Beloved American prize wizard Bob Barker used to give us a daily reminder to spay and neuter our pets but, if this latest trend hits the mainstream, we should probably just start sterilizing all humans. A glittered dog scrotum. That’s where we’re at as a society. We’re so far up Maslow’s pyramid that we’re not even dipping our own nutsacks in glitter. We’ve moved on to our dogs. How far removed from the threat of starving to death to do you have to be to pay to have someone do this? This is the type of thing that’s so unnecessarily extravagant that when the working class sees it they start getting an urge to cut off the heads of the rich.
We, as a species, need a new predator. We’ve been at the top of the food chain for too long. Somebody hurry up and invent, then piss off, artificial intelligence. Humans have become the animal kingdom equivalent of a foppish, ridiculously bewigged French noble whose diet is mostly foie gras and whose hobbies include pretending to be poor and… decorating his poodle’s balls. There’s actually absolutely nothing more foppish and French than glittering a poodle’s balls.
The “trend” first hit wide public awareness after being shared on the Royal Paws Pet Salon Facebook page. The North Carolina pet salon, however, is not a purveyor of sparkling dog balls. They posted the pictures for entertainment purposes only and assured their customers that they would absolutely not be partaking in testicular bedazzlement.

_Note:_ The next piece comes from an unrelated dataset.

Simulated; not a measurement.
{"formula": "Co2OF3", "space_group": "C2/m", "property": "electric field gradients and quadrupole couplings", "method": {"name": "r²SCAN+U (U = 2.3 eV on Co)", "program": "dft", "known_error": "In our tests on 74 crystals, none a known magnet or with a U, 83 quadrupole couplings lay typically 10% from the measured ones, but small ones can be far off, and in four salts with nearly degenerate d orbitals Fe's Mössbauer splittings were mostly 1.6 to 3 times too large."}, "notes": ["The gradients are for atoms at rest. Vzz is the tensor's principal value of largest size. A coupling is the size of eQVzz/h, for the isotope's tabulated quadrupole moment Q (Stone, IAEA, INDC(NDS)-0833, 2021). A site's number counts its element's sites in the structure's order.", "The gradients are those of the magnetic state, whose order, uneven filling of the orbitals or slight distortion can give a site a gradient or an asymmetry that the structure's symmetry forbids. Where it makes a site's atoms differ, the largest is given. An NQR line leaves out the hyperfine field of that order, which would split it.", "The remaining notes are on the crystal's structure and ground state.", "In our tests on five chlorides and bromides, the gap in r²SCAN with a U was up to 1.5 eV too narrow. We have tested no fluoride, whose gap may be several eV too narrow.", "r²SCAN+U can choose the wrong magnetic order, or give one to a crystal that really has none."], "caution": "Some of these results are doubtful; see the notes after them.", "values": {"sites": {"Co1": {"Vzz_1e21_V_per_m2": -3.08, "asymmetry": 0.5, "Vzz_axis": "at 90° to its shortest bond (to O)", "isotope": "59Co", "quadrupole_coupling_size_MHz": 31.3, "highest_NQR_line_MHz": 6.54}, "Co2": {"Vzz_1e21_V_per_m2": -10.9, "asymmetry": 0.47, "Vzz_axis": "at 47° to its shortest bond (to O)", "isotope": "59Co", "quadrupole_coupling_size_MHz": 111, "highest_NQR_line_MHz": 23.2}, "Co3": {"Vzz_1e21_V_per_m2": 6.11, "asymmetry": 0.17, "Vzz_axis": "towards a neighbouring O", "isotope": "59Co", "quadrupole_coupling_size_MHz": 62.1, "highest_NQR_line_MHz": 13.3}, "Co4": {"Vzz_1e21_V_per_m2": -10.5, "asymmetry": 0.42, "Vzz_axis": "at 45° to its shortest bond (to O)", "isotope": "59Co", "quadrupole_coupling_size_MHz": 106, "highest_NQR_line_MHz": 22.3}, "Co5": {"Vzz_1e21_V_per_m2": -9.64, "asymmetry": 0.92, "Vzz_axis": "at 48° to its shortest bond (to O)", "isotope": "59Co", "quadrupole_coupling_size_MHz": 97.9, "highest_NQR_line_MHz": 19.1}, "O1": {"Vzz_1e21_V_per_m2": -7.37, "asymmetry": 0.02, "isotope": "17O", "quadrupole_coupling_size_MHz": 4.56, "highest_NQR_line_MHz": 1.37}, "O2": {"Vzz_1e21_V_per_m2": -3.84, "asymmetry": 0.54, "isotope": "17O", "quadrupole_coupling_size_MHz": 2.38, "highest_NQR_line_MHz": 0.678}, "F1": {"Vzz_1e21_V_per_m2": -8.01, "asymmetry": 0.14}, "F2": {"Vzz_1e21_V_per_m2": -8.64, "asymmetry": 0.66}, "F3": {"Vzz_1e21_V_per_m2": -8.56, "asymmetry": 0.74}, "F4": {"Vzz_1e21_V_per_m2": -7.48, "asymmetry": 0.87}, "F5": {"Vzz_1e21_V_per_m2": -7.95, "asymmetry": 0.2}}}, "structure": {"cell": {"a": 8.983, "b": 6.531, "c": 8.995, "beta": 93.31}, "sites": [["Co", "2a", 0, 0, 0], ["Co", "2d", 0, 0.5, 0.5], ["Co", "4i", 0.1471, 0, 0.6142], ["Co", "4i", 0.2405, 0, 0.2625], ["Co", "4i", 0.3934, 0, 0.8952], ["O", "4g", 0, 0.2806, 0], ["O", "4i", 0.278, 0, 0.4795], ["F", "4h", 0, 0.1912, 0.5], ["F", "4i", 0.0101, 0, 0.2334], ["F", "4i", 0.2252, 0, 0.0351], ["F", "4i", 0.4699, 0, 0.2713], ["F", "8j", 0.2424, 0.3087, 0.2416]], "relaxed_in": "r²SCAN+U (U = 2.3 eV on Co)", "starting_structure": "a calculated one from the Materials Project"}, "ground_state": {"method": "r²SCAN+U", "program": "dft", "energy_above_hull_meV_per_atom": 69, "magnetic_order": "ferrimagnetic", "kind_of_order_is_decided_in_this_method": false}, "notes_on_the_results": {"notes": ["By Löwdin's projections, Co2's d orbitals hold 7.17 electrons, and dxy + dx²−y² − (dxz + dyz)/2 − dz² is −0.36, with z along the axis of Vzz; Co4's d orbitals hold 7.18 electrons, and dxy + dx²−y² − (dxz + dyz)/2 − dz² is −0.36, with z along the axis of Vzz; Co5's d orbitals hold 7.01 electrons, and dxy + dx²−y² − (dxz + dyz)/2 − dz² is −0.34, with z along the axis of Vzz. These counts move charge from anions to cations, so they compare only between sites with like neighbours, and to about 0.03 electron. A positive imbalance makes Vzz more positive, but uneven p orbitals, which aren't counted, often outweigh it.", "Where the asymmetry is near 1, Vzz's sign and axis say little.", "The remaining notes are on the crystal's structure and ground state.", "Another structure of this formula, one from the Materials Project in space group Imma, lies 8 meV per atom below the crystal.", "The electrons with a U may settle in several states, and this is the lowest that a search found in this cell."]}, "run_times": {"this_property": ["r²SCAN+U single point with electric field gradients (24 atoms, 144 k-points, spin-polarised): 1.7 min on 16 vCPUs (Intel Xeon).", "r²SCAN+U single point (24 atoms, 144 k-points, spin-polarised): 34 s on 16 vCPUs (AMD EPYC).", "Together these used 36 vCPU-minutes."]}}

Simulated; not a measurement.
{"formula": "C14H13N2O6V", "space_group": "P-1", "property": "effective masses", "method": {"name": "r²SCAN+rVV10 without spin–orbit coupling or phonons, as the bare bands' conductivity masses, averaged over each edge's carriers at 300 K", "program": "The DFT code and BoltzTraP2 26.3.1", "known_error": "We have no test on crystals of molecules or on bands as narrow as its electrons', whose masses depend strongly on the functional, and whose real carriers often hop as small polarons."}, "notes": ["A carrier's mass is the harmonic mean over directions.", "The distance to the next band is the least at one k-point, among the states within 0.1 eV of the edge.", "A density-of-states mass gives the effective density of states at 300 K, and can lie under the conductivity mass where a band isn't parabolic.", "Values are capped at 50 mₑ. A heavier mass is only rough, and the interpolation's noise can make it far too light.", "Coordinates of k are in the reciprocal axes of the conventional cell."], "caution": "Some of these results are doubtful; see the notes after them.", "values": {"electron_mass_mₑ": 31, "electron_masses_by_direction_mₑ": {"at 25° from [101]": 22, "at 11° from [10−1]": 29, "at 8° from the normal to the ac plane": "over 50"}, "electron_density_of_states_mass_mₑ": 13, "effective_density_of_conduction_states_at_300_K_per_cm3": 1.2e+21, "conduction_bottom_at": "near k = (0.17, −0.08, 0.13)", "distance_to_the_next_conduction_band_eV": 0.02, "hole_mass_mₑ": 2.7, "hole_masses_by_direction_mₑ": {"at 14° from b": 1.2, "at 14° from [10−1]": 5.8, "at 25° from the normal to the bc plane": 12}, "hole_density_of_states_mass_mₑ": 4.6, "effective_density_of_valence_states_at_300_K_per_cm3": 2.5e+20, "valence_top_at": "near k = (−0.33, 0.09, 0.13)", "distance_to_the_next_valence_band_eV": 0.03}, "structure": {"cell": {"a": 7.452, "b": 9.774, "c": 9.606, "alpha": 94.67, "beta": 99.75, "gamma": 96.89}, "sites": [["N", "2i", 0.0292, 0.1936, 0.3555], ["N", "2i", 0.0603, 0.0595, 0.3284], ["H", "2i", 0.1269, 0.3872, 0.0432], ["H", "2i", 0.1284, 0.3522, 0.569], ["H", "2i", 0.1998, 0.387, 0.23], ["H", "2i", 0.2425, 0.0853, 0.5164], ["H", "2i", 0.3416, 0.6384, 0.9466], ["H", "2i", 0.3558, 0.3734, 0.8278], ["H", "2i", 0.3612, 0.4462, 0.1236], ["H", "2i", 0.3638, 0.1525, 0.2206], ["H", "2i", 0.3867, -0.0143, 0.1412], ["H", "2i", 0.4128, 0.9159, 0.6139], ["H", "2i", 0.4178, 0.5264, 0.3748], ["H", "2i", 0.4477, 0.1361, 0.0575], ["H", "2i", 0.5299, 0.6882, 0.5902], ["V", "2i", 0.1001, 0.0525, 0.8563], ["C", "2i", 0.0953, 0.7786, 0.7484], ["C", "2i", 0.1579, 0.6454, 0.7462], ["C", "2i", 0.1678, 0.4359, 0.6535], ["C", "2i", 0.1814, 0.0149, 0.4219], ["C", "2i", 0.1786, 0.7905, 0.2833], ["C", "2i", 0.2179, 0.4413, 0.1373], ["C", "2i", 0.2407, 0.8819, 0.4078], ["C", "2i", 0.2399, 0.6594, 0.2726], ["C", "2i", 0.2747, 0.5881, 0.8437], ["C", "2i", 0.2807, 0.452, 0.7831], ["C", "2i", 0.3519, 0.0886, 0.1198], ["C", "2i", 0.3676, 0.8438, 0.519], ["C", "2i", 0.3665, 0.625, 0.3834], ["C", "2i", 0.4305, 0.7175, 0.5057], ["O", "2i", 0.0656, 0.8257, 0.1748], ["O", "2i", 0.0915, 0.5527, 0.6304], ["O", "2i", 0.1655, 0.8678, 0.8579], ["O", "2i", 0.1681, 0.0772, 0.0467], ["O", "2i", 0.1662, 0.5769, 0.1518], ["O", "2i", 0.2693, 0.1205, 0.7936]], "relaxed_in": "r²SCAN+rVV10", "starting_structure": "a measured one from the Crystallography Open Database"}, "ground_state": {"method": "r²SCAN+rVV10", "program": "dft", "energy_above_hull_meV_per_atom": 282, "magnetic_order": "none"}, "notes_on_the_results": {"notes": ["Electrons, whose edge lies at a point near k = (0.17, −0.08, 0.13): 22.1 mₑ at 25° from [101], 29.2 at 11° from [10−1] and 63 at 8° from the normal to the ac plane, with a harmonic mean of 31.5. Their density-of-states mass, with all bands and valleys, is 13.5 mₑ. At the edge's own wavevector, the next band lies 0.14 eV higher. Among the states within 0.1 eV of the edge, that vertical distance falls to about 0.02 eV.", "HSE06 puts the conduction bottom at zone-boundary point k = (0, 0, 0.5), so the electrons' masses may differ from these.", "The remaining notes are on the crystal's structure and ground state.", "Its volume ends 7% smaller than in the measured structure from which it began. The calculation leaves out thermal and zero-point expansion.", "In our tests on crystals of molecules, so narrow a gap in r²SCAN+rVV10 was typically 25 to 40% narrower than HSE06's."]}, "run_times": {"this_property": ["r²SCAN+rVV10 single point with band energies, 6 runs (72 atoms, 18 k-points): from 7 s (bands at 2 k-points) to 53 s (bands at 320 k-points) on 16 vCPUs (AMD EPYC), summing to 3.4 min.", "BoltzTraP2, band interpolation and Boltzmann transport (72 atoms, 6 bands, 562 irreducible k-points): 5 s on 4 vCPUs (AMD EPYC).", "Together these used 55 vCPU-minutes."]}}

Some people have called the scrotal decoration animal cruelty but you can at least be satisfied in knowing that the only thing being hurt is these dogs’ pride. The glitter, which is edible, is applied to the dog scrotums with corn syrup (so, sugar). It’s not dangerous for the dogs, who’ve licked far worse things than their own balls and sugar.
Is this really how we’re repaying dogs for being the best?